(Adnkronos) – Foreign minister Antonio Tajani is attending a ceremony at the Ardeatine Caves monument in Rome on Saturday to commemorate the 81st anniversary of Italy’s Liberation Day marking the end of the World War II Nazi German occupation and fascism, the foreign ministry said in a statement.
Mausoleum of Ardeatine Caves is located at the site of a notorious massacre where on 24 March, 1944, Nazi police executed 335 men and boys in a reprisal for the partisan bombing the previous day of a police unit in Rome, which killed 33 officers.
Tajani will lay a laurel wreath at the plaque at the entrance to the Ardeatine Caves – a national memorial site – followed by a minute of silence in memory of the 355 victims of the massacre, according to the foreign ministry statement.

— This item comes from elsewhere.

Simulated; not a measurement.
{"formula": "Sc5CoIn2", "space_group": "Pbam", "property": "relaxed structure and formation energy", "method": {"name": "r²SCAN", "program": "dft", "known_error": "On magnetic metals in our tests, it missed measured formation enthalpies by 0.08 eV per atom and volumes by 2% on average. Its competing phases and elements may have used any of our builds. Put on one zero, their energies agreed within 0.13 meV per atom in nine of ten, but about one magnetic run in fifty ended in another state."}, "notes": ["A learned potential took the relaxation's first steps, and DFT finished it. No distortion of lower symmetry was looked for, except any that an order of spins or orbitals brings, so the crystal may be unstable against one.", "The hull is built from a list of measured and predicted phases of these elements, in the same method. Most of those were relaxed by a learned potential and then loosely by DFT, which in a few left the potential's cell as it was.", "In our tests the cohesive energies of 22 transition metals missed by 0.4 eV per atom on average, and a compound carries its elements' errors in proportion.", "The states at the Fermi level are averaged over about 0.1 eV.", "A label such as Sc1 counts that element's sites, in the structure's order.", "The formation energy is relative to hcp Sc (ferromagnetic in r²SCAN, unlike the real metal; the moments lower that metal by about 40 meV per Sc atom), ferromagnetic fcc Co (lower in r²SCAN than its usual form) and tetragonal In.", "Our list of phases has no other structure of this formula, so none was compared.", "r²SCAN puts the magnetic metals Cr, Fe and Co too low in energy beside many of their compounds, so one that has been made can seem unstable, most of all where that element is among its competing phases. In our tests, the formation energies of CoSb, Co₂P, Zr₂Co, HfCo₂, FeGe, FeSi and Cr₃Si lay about 0.1 to 0.2 eV per atom above measured ones, but those of Pt's alloys with Cr or Fe (CrPt₃, FePt, FePt₃ and Fe₃Pt) lay about as far below.", "r²SCAN can give a metal moments that are too large, or that the real one lacks, and can choose the wrong order."], "caution": "Some of these results are doubtful; see the notes after them.", "values": {"formation_energy_eV_per_atom": -0.366, "energy_above_hull_meV_per_atom": 69, "cohesive_energy_eV_per_atom": 4.07, "band_gap_eV": 0.0, "states_at_fermi_level_per_eV_per_atom": 0.62, "unenhanced_sommerfeld_coefficient_mJ_per_K2_per_mol_of_atoms": 1.45, "density_g_per_cm3": 4.96, "volume_Å3_per_atom": 21.48, "magnetic_order": "antiferromagnetic", "kind_of_order_is_decided_in_this_method": false, "net_moment_μB_per_formula_unit": 0.0, "dimensions_of_bonding": 3, "is_polar": false, "nearest_neighbours_Å": {"Sc–Co": 2.69, "Sc–In": 2.95}, "neighbours": {"Sc1": "4 In at 3.05 Å, 2 Co at 3.10 Å and 8 Sc (4 at 3.30, 2 at 3.38 and 2 at 3.60 Å)", "Sc2": "1 Co at 2.69 Å, 4 In (2 at 2.95 and 2 at 3.19 Å) and 8 Sc at 3.18 to 3.60 Å", "Sc3": "2 Co at 2.80 Å, 4 In at 3.00 to 3.34 Å and 7 Sc at 3.09 to 3.50 Å", "Co": "8 Sc (2 at 2.69, 4 at 2.80 and 2 at 3.10 Å) [cube]", "In": "10 Sc at 2.95 to 3.34 Å"}, "shortest_distances_of_other_pairs_Å": {"Co–In": 3.67, "In–In": 3.93}, "lowest_mixture_of_other_formulas": [{"formula": "Sc8CoIn3", "space_group": "P6_3mc", "share_of_atoms": 0.5, "formation_energy_eV_per_atom": -0.425, "structure_is_by_analogy": true}, {"formula": "Sc2In", "space_group": "P6_3/mmc", "share_of_atoms": 0.25, "formation_energy_eV_per_atom": -0.477, "structure_is_from": "the Materials Project"}, {"formula": "Sc3Co2In", "space_group": "P4/mmm", "share_of_atoms": 0.25, "formation_energy_eV_per_atom": -0.415, "structure_is_from": "OQMD"}], "energy_above_that_mixture_meV_per_atom": 69}, "structure": {"cell": {"a": 6.208, "b": 11.87, "c": 4.664}, "sites": [["Sc", "2a", 0, 0, 0], ["Sc", "4g", 0.1015, 0.2798, 0], ["Sc", "4h", 0.1704, 0.5946, 0.5], ["Co", "2c", 0, 0.5, 0], ["In", "4h", 0.143, 0.8517, 0.5]], "relaxed_in": "r²SCAN", "before_relaxation": {"source": "a calculated one from the Alexandria database", "space_group": "Pbam", "cell": {"a": 6.265, "b": 11.704, "c": 4.667}, "sites": [["Sc", "2a", 0, 0, 0], ["Sc", "4g", 0.1033, 0.2878, 0], ["Sc", "4h", 0.1712, 0.5882, 0.5], ["Co", "2c", 0, 0.5, 0], ["In", "4h", 0.1306, 0.846, 0.5]]}}, "notes_on_the_results": {"notes": ["The magnetic order is undecided, since the lowest states are too close to rank with confidence."]}, "run_times": {"relaxation_and_ground_state": ["The learned potential PET-OMat, first guess at the structure, which DFT may not use (16 atoms): 11 s on 4 vCPUs (AMD EPYC).", "r²SCAN single point, 2 runs (16 atoms): 38 s (140 k-points, light settings) and 48 s (30 k-points, spin-polarised) on 4 vCPUs (Intel Xeon).", "r²SCAN single point, 15 runs (spin-polarised): from 11 s (16 atoms, 140 k-points, light settings) to 1.9 min (32 atoms, 84 k-points, light settings) on 16 vCPUs, summing to 13 min.", "r²SCAN relaxation, 2 runs (16 atoms, spin-polarised): 53 s (120 k-points, 6 steps) and 2.2 min (252 k-points, 5 steps) on 16 vCPUs (Intel Xeon).", "r²SCAN single point with band energies (16 atoms, 252 k-points, bands at 207 k-points, spin-polarised): 2.6 min on 16 vCPUs (Intel Xeon).", "Together these used 5.2 vCPU-hours."]}}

Tajani will then travel to Ferentino (Frosinone) in southern Lazio, where, he will lay a wreath at the World War II Memorial at the Rotonda di Vascello. The monument also bears a plaque commemorating Don Giuseppe Morosini, a military chaplain who joined the anti-Nazi Resistance and was executed on 3 April 1944 at Forte Bravetta in Rome.
“In recognition of his contribution to the Liberation struggle, he was awarded the Gold Medal for Military Valour, and his name is today remembered as a symbol of clerical resistance and sacrifice for freedom,” said the foreign ministry statement.
Tajani also paid tribute on Thursday to diplomat Francesco Babuscio Rizzo, who saved the lives of hundreds of exiled and persecuted individuals during the Nazi-Fascist occupation of Rome between 1943 and 1944, the statement noted.
World War II ended in Italy on 2 May 1945 with the total surrender of German and RSI (German puppet state Republic of Salo) forces to the Allied forces, marking the definitive defeat of Nazism and Fascism in the country.